Garlicky Roasted Green Beans and Potatoes

This is an old classic.  Tossed with arugula, it makes a filling dinner salad.

Trim 1/2 lb. green beans.  Cut in 2-3 pieces.

Core and remove the seeds from 3-4 sweet peppers, then cut into rounds or half rounds.

Cut 1 lb. of potatoes lengthwise in quarters or eighths (french-fry sized).

Toss the beans and peppers in 1 T. olive oil plus salt and pepper until coated, then arrange on a baking sheet.  Do the same with the potatoes, and arrange them on a separate sheet.

Roast the vegetables at 400 degrees, turning at least once so that they get browned on at least two sides.

Mince 2-4 cloves garlic.  Add the garlic to the beans/peppers when the vegetables are almost cooked, and stir to combine.  Cook another 2-3 minutes and remove the pan from the oven.

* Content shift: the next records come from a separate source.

Computed values

Compound; Symmetry; Case; Method; Remark; Result
amorphous InGaZnO4 (cooled at 270 K/ps); -; "O atom (bonded to 3 In and 1 Ga; 3.13 Å from the defect) at an O vacancy holding two H (charge 0; as two H on metals; the missing O was bonded to 2 In, 1 Ga and 1 Zn; nearest metals Ga at 1.8 Å, In at 2.2 Å, In at 2.3 Å, Zn at 2.3 Å and In at 3.6 Å)"; HSE06 on r²SCAN geometries; "such values missed their lab check; a learned potential made the glass"; ¹⁷O quadrupolar coupling constant C_Q 2.02 MHz
α-quartz SiO2; P3221; B on Si's site next to interstitial H, charge +1, spin 1/2, about C1 symmetry, nucleus: Si with 4 O at 1.60 to 1.65 Å, 3.39 Å from the atom with the most spin; hybrid DFT (HSE06); HSE06, which gave the structure, may spread the hole too far; "integrated spin magnetization in the atom's Voronoi volume -0.001 electrons; s-orbital spin population in the atom's PAW sphere -0.001 electrons; PAW-sphere p spin population of the atom -0.003 electrons; d contribution to the site's PAW-sphere spin magnetisation 0.001 electrons"
reaction Al(iPr-amd)Cl2* → AlCl2* + iPr-amd* on Al-terminated θ-CuAl2(001); -; iPr-amd: N,N'-diisopropylacetamidinate; rev-vdW-DF2; -; "transition-state Al–N bond length for the bond being broken 2.85 angstrom; imaginary frequency of the transition state (magnitude, rigid slab) 94 cm^-1; net atomic Bader charges summed over the adsorbate in the transition state -1.66 e; change in forward activation energy on including zero-point energy 0.02 eV"
orthorhombic PbZrO3; -; Au-on-Zr substitution; G0W0@r²SCAN + r²SCAN relaxation energies; "spin-orbit coupling matters here, and is left out; less sure for a partly filled d or f shell; the host's gap is unsure; not converged with the cell's size; not checked against measurements"; "transition level ε(1+/1−) measured from the VBM 1.14 eV; transition level ε(1−/3−) measured from the VBM 1.30 eV"
cubic In2O3; -; H at an interstitial site neighboring a N-on-O substitution, charge +1, spin 1/2, about C1 symmetry, nucleus: In with 4 O at 2.07 to 2.23 Å and 1 N at 2.15 Å, 2.15 Å from the atom with the most spin; PBEsol on HSE06 geometries; "this charge is never the stable one; the isotropic part lacks core polarization"; "isotropic hyperfine coupling constant a_iso for ¹¹⁵In -192 MHz; ¹¹⁵In dipolar hyperfine coupling T (A∥ = A_iso + 2T) -2.62 MHz"
[Ti(C4H5O4)(OH)3(H2O)] species in an aqueous medium; -; "distorted octahedral, singlet, ligand bound by 2 carboxyl O, protonated at carboxyl O; ligand, in any protonation state: succinate"; B3LYP-D4/C-PCM with no outer waters; -; "bond distance d(O–H) for the H with the most positive atomic charge 0.974 angstrom; zero-point energy 415.7 kJ/mol; coordination number of Ti 6"
reaction Ir(MeCp)(cod)* → Ir(cod)* + (MeCp)* on Ir(111) precovered with 0.6 (MeCp) per nm²; -; 1.61 nm² cell, cod: 1,5-cyclooctadiene; harmonic transition-state theory on optB88-vdW//rev-vdW-DF2; "the same calculation in rev-vdW-DF2 missed its lab check on clean surfaces' barriers; the saddle is mainly another motion than the bond's breaking; may be too fast, as any rise to the separated fragments isn't counted"; "200 °C forward rate constant, log10(k/s⁻¹) 2.0; 300 °C forward rate constant, log10(k/s⁻¹) 4.0; 400 °C forward rate constant, log10(k/s⁻¹) 5.4"
amorphous fluorinated silicon oxide (SiOF) with 7 at.% fluorine (simulation cell Si36F8O68); -; reaction Si-O + NH3 → Si-NH2 + H-O of one molecule with one Si-O bond, at one 1.62 Å bond picked as typical, with the attacked Si bonded to 4 O, and the leaving O to 2 Si at an angle of 150° to the bond, at the transition state; r²SCAN+rVV10; the glass is a bond-switching model; "imag. freq. (rest of host fixed) 200 cm^-1; Si–O distance (attacked atom to leaving atom) 2.52 angstrom; Si–N distance (attacked atom to the molecule's N) 1.84 angstrom; distance d(N–H) between the molecule's N and the H being transferred 1.10 angstrom; O···H distance (leaving atom to transferred atom) 1.46 angstrom"
cubic BAs; -; Zr-on-B substitution, with the pure elements as reservoirs; hybrid DFT (HSE06); "a hybrid suits this metal reservoir poorly; not checked against measurements"; "defect formation enthalpy with the Fermi energy at midgap 3.72 eV; most stable charge state with the Fermi level at midgap 1 e; formation energy in the +1 charge state with the Fermi level at the valence band maximum 2.80 eV; formation energy in the 0 charge state with the Fermi level at the valence band maximum 4.09 eV"
the gas-phase dissociative ionization e⁻ + PH2 → PH + H⁺ + 2 e⁻; -; -; B2GP-PLYP-D3(BJ)//ωB97X-D3(BJ); not checked against measurements; minimum energy thermochemically required for the reaction at 0 K 16.77 eV
nickel silicide NiSi2; #225; cleavage along the (110) plane, fluorite-type structure, cut between atomic planes 1.90 Å apart, with Ni and Si outermost on both sides; RPBE on rescaled r²SCAN geometries; not checked against measurements; "work of cleavage into two relaxed (1×1) surfaces 1.943 J m⁻²; ideal work of separation W_sep to create two unrelaxed surfaces 2.18 J m⁻²; peak cohesive stress in unrelaxed cleavage, approximated by the stress at r2SCAN's peak-stress opening 20.3 GPa"
bare cubic TaN(100), distorted; -; "C atom (in C3H10NSi; bonded to 3 H and Si, and to Ta of the surface) of reacted SiMe3(NHSiMe3) (split into C3H10NSi (on Ta) and C3H9Si (on Ta)), coverage 0.65 per nm²"; r²SCAN+rVV10; "the thin slab distorts; the surface is metastable, as it has a lower form; other products may be lower"; "distance from C to its nearest bonded H neighbour 1.09 angstrom; max. C-H bond distance 1.10 angstrom; r(C-Si) 1.89 angstrom; bond length between adsorbate C and surface Ta 2.86 angstrom; height above the topmost non-hydrogen atom of the adsorbate-free surface 2.2 angstrom"
diamond cubic Si; #227; substitutional Pt neighboring substitutional N, charge 0, spin 1/2, about C1 symmetry, nucleus: Si with 1 Pt at 2.34 Å and 3 Si at 2.35 to 2.40 Å, 2.34 Å from the atom with the most spin; hybrid DFT (HSE06); this charge is never the stable one; "integrated spin magnetization in the atom's Voronoi volume 0.074 electrons; s-orbital spin population in the atom's PAW sphere 0.005 electrons; PAW-sphere p spin population of the atom 0.019 electrons; d contribution to the site's PAW-sphere spin magnetisation 0.003 electrons"
bare (110) face of tungsten; -; "bis(ethylbenzene)molybdenum adsorbed on a full inhibitor layer of (dimethylamino)trimethylsilane (bound by SiMe3(NMe2) → SiC5H14N* + ½ H2; 2.0 per nm²), less one molecule per cell,, 1.48 nm² cell"; optB88-vdW//r²SCAN+rVV10; "not checked against measurements; a structure isn't fully relaxed"; adsorption energy for molecular (undissociated) adsorption, negative if favorable -1.95 eV
the aqueous equilibrium [Ge(C2H3O2)(OH)3(H2O)] + C2H4O2 ⇌ [Ge(C2H3O2)(C2H4O2)(OH)3] + H2O; -; ligand, in any protonation state: acetate; r²SCAN-D4/SMD//B3LYP-D4 with 12 explicit outer waters; not checked against measurements, and ωB97M-V/SMD's mean absolute error on binding constants is 1.8 log units; log10(K_eq) at T = 25 °C -3.0
polar orthorhombic Pca2₁ HfO2 with an O vacancy at the 180° domain wall on (010); -; with the tetragonal pattern reversed and the polar layers in register, which is locally Pbca, at +1% biaxial strain across the polar axis, charge +2, defect at (0.25, 0.25, 0.25) of the non-polar parent's cell, 4-fold O site, one defect per 53 Å² of wall; LDA on r²SCAN+rVV10 geometries; "not checked against measurements; uncorrected for its images' field, which can attract the wall"; "E_b to the domain wall (positive if attractive) -0.002 eV; abs(E_domain 1 − E_domain 2) of the defect 0.000 eV"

Grate 1 C. of cheddar or sharp jack cheese.  Sprinkle over the potatoes when they are browned and bake for another 5 minutes.

Toss everything together in a large bowl.  Allow to cool for 5 minutes, then toss with 4 C. arugula leaves (optional).

Taste and season with salt and pepper.  You can also drizzle with balsamic vinegar to taste.